During handling of the above exception, another exception occurred:

Traceback (most recent call last):
  File "test.py", line 7, in <module>
    datasets = load_dataset("csv", data_files=data_files, delimiter="\t")
  File "/projectnb2/media-framing/env-trans4/lib/python3.7/site-packages/datasets/load.py", line 852, in load_dataset
    use_auth_token=use_auth_token,
  File "/projectnb2/media-framing/env-trans4/lib/python3.7/site-packages/datasets/builder.py", line 616, in download_and_prepare
    dl_manager=dl_manager, verify_infos=verify_infos, **download_and_prepare_kwargs
  File "/projectnb2/media-framing/env-trans4/lib/python3.7/site-packages/datasets/builder.py", line 699, in _download_and_prepare
    + str(e)
OSError: Cannot find data file. 
Original error:
error closing file
lhoestq commented 2 years ago

Hi, could this be a permission error ? I think it fails to close the arrow file that contains the data from your CSVs in the cache.

By default datasets are cached in ~/.cache/huggingface/datasets, could you check that you have the right permissions ? You can also try to change the cache directory by passing cache_dir="path/to/my/cache/dir" to load_dataset.

YuhaoT commented 2 years ago

Thank you!! @lhoestq

For some reason, I don't have the default path for datasets to cache, maybe because I work from a remote system. The issue solved after I pass the cache_dir argument to the function. Thank you very much!!

bqcuong commented 1 year ago

Hi, could this be a permission error ? I think it fails to close the arrow file that contains the data from your CSVs in the cache.

By default datasets are cached in ~/.cache/huggingface/datasets, could you check that you have the right permissions ? You can also try to change the cache directory by passing cache_dir="path/to/my/cache/dir" to load_dataset.

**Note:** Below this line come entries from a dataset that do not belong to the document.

First-principles data

HSE06 predicts that rhombohedral LaNiPtGa (space group No. 160) (remark: without LO-TO splitting) has a highest zone-center phonon of 215 cm-1.
SCAN predicts that hexagonal YWB4 (space group No. 191) has a density of states within about 0.2 eV of the Fermi level of 0.251 states/eV per atom.
LDA gives Hf3S2Se2Te2 (space group C2/m) (remark: doubtful: it includes the strain energy of another functional's geometry) a formation energy of -1.25 eV/atom.
r2SCAN predicts that CuIn3As2S2 (space group P-4m2) (on the lattice of CuIn3P2S2) (remark: doubtful: the gap is so narrow that the bands may be crossed or inverted) has a computed band gap of 0.09 eV.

Calculated properties

Task: estimate the r2SCAN meta-GGA result for the (100) Pb$_{4}$GaInCu$_{2}$ surface [Ima2].
Answer: work function Φ 3.85 eV

Q: What does DFT-LDA give for the (112) PtSbAs surface [Pnma]?
A: The work function Φ is 4.92 eV.

Task: estimate the r2SCAN meta-GGA result for the (0001) surface of RaHf2N3 [P-3m1].
Answer: work function Φ 2.77 eV

Q: What does r2SCAN meta-GGA give for the (0001) Al$_{2}$HgAg$_{3}$ surface [P$\bar{6}$m2]?
A: The work function Φ is 4.30 eV.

Simulation summary

| crystal | case | functional | remark | XPS chemical shift of Hf 4f7/2 from the substrate component [eV] | ΔBE_initial(Hf 4f7/2) vs. substrate peak [eV] | final-state component of the Hf 4f7/2 CLS (referenced to the substrate line) [eV] |
|---|---|---|---|---|---|---|
| monoclinic HfO2(-111) hydroxylated to 2.3 bridged and 2.3 terminal OH groups/nm² | surface Hf atom (bonded to 6 O, and to N of the adsorbate; 1.8 Å below the adsorbate-free surface's top heavy atom) beside the adsorbed product of the step O-Hf(NEtMe)3* → O-HfH(NEtMe)2* + MeN=CHMe (earlier: Hf(NEtMe)4 binds at O-H and loses NEtMe as HNEtMe), coverage 0.76 per nm² | r2SCAN ΔSCF on r2SCAN+rVV10 geometries | its lab check passed, but had no case like this; the product may have lower forms; less sure for a transition metal in a compound | 0.03 | 0.05 | -0.02 |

First-principles data

Compound	Space group	Theory	Remark	Formation energy [eV/atom]
InNaRb2ICl3	#6	HSE06	-	-1.60
AuCaSrAs	#216	HSE06	-	-0.99
AuRh2Zr	#123	SCAN	doubtful: it includes the strain energy of another functional's geometry	-0.80
Co2Si2Ge	#164	r2SCAN	-	-0.19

Compound & Case & Method & Remark & dTS(H–Cl), reacting atoms [Å] & dTS(Mo–O), reacting atoms [Å] & Smallest of 3 reacting O–H interatomic distances at the saddle point [Å] & Maximum reacting O-H separation at the transition state among 3 [Å] & dTS(Mo–Cl), reacting atoms [Å] \\
\hline
amorphous SiO2 with 4.1 OH per nm² & reaction O-H* + MoCl5 → O-MoCl4* + HCl at a full inhibitor layer of benzotriazole (bound by benzotriazole + OH* → C6H4N3* + H2O; 2.1 per nm²), 1.45 nm² cell & r²SCAN+rVV10 & one patch of a glass that a learned potential made; the slab has a lower form & 1.50 & 2.04 & 1.06 & 1.40 & 2.56 \\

This is the exact solution I have been finding for the whole afternoon. Thanks a lot! I tried to do a training on a cluster computing system. The user's home directory is shared between nodes. It always gets stuck at dataset loading... The reason might be, the node (with GPU) can't read/write data in the default cache folder (in my home directory). After using an intermediate cache folder, this issue is resolved for me.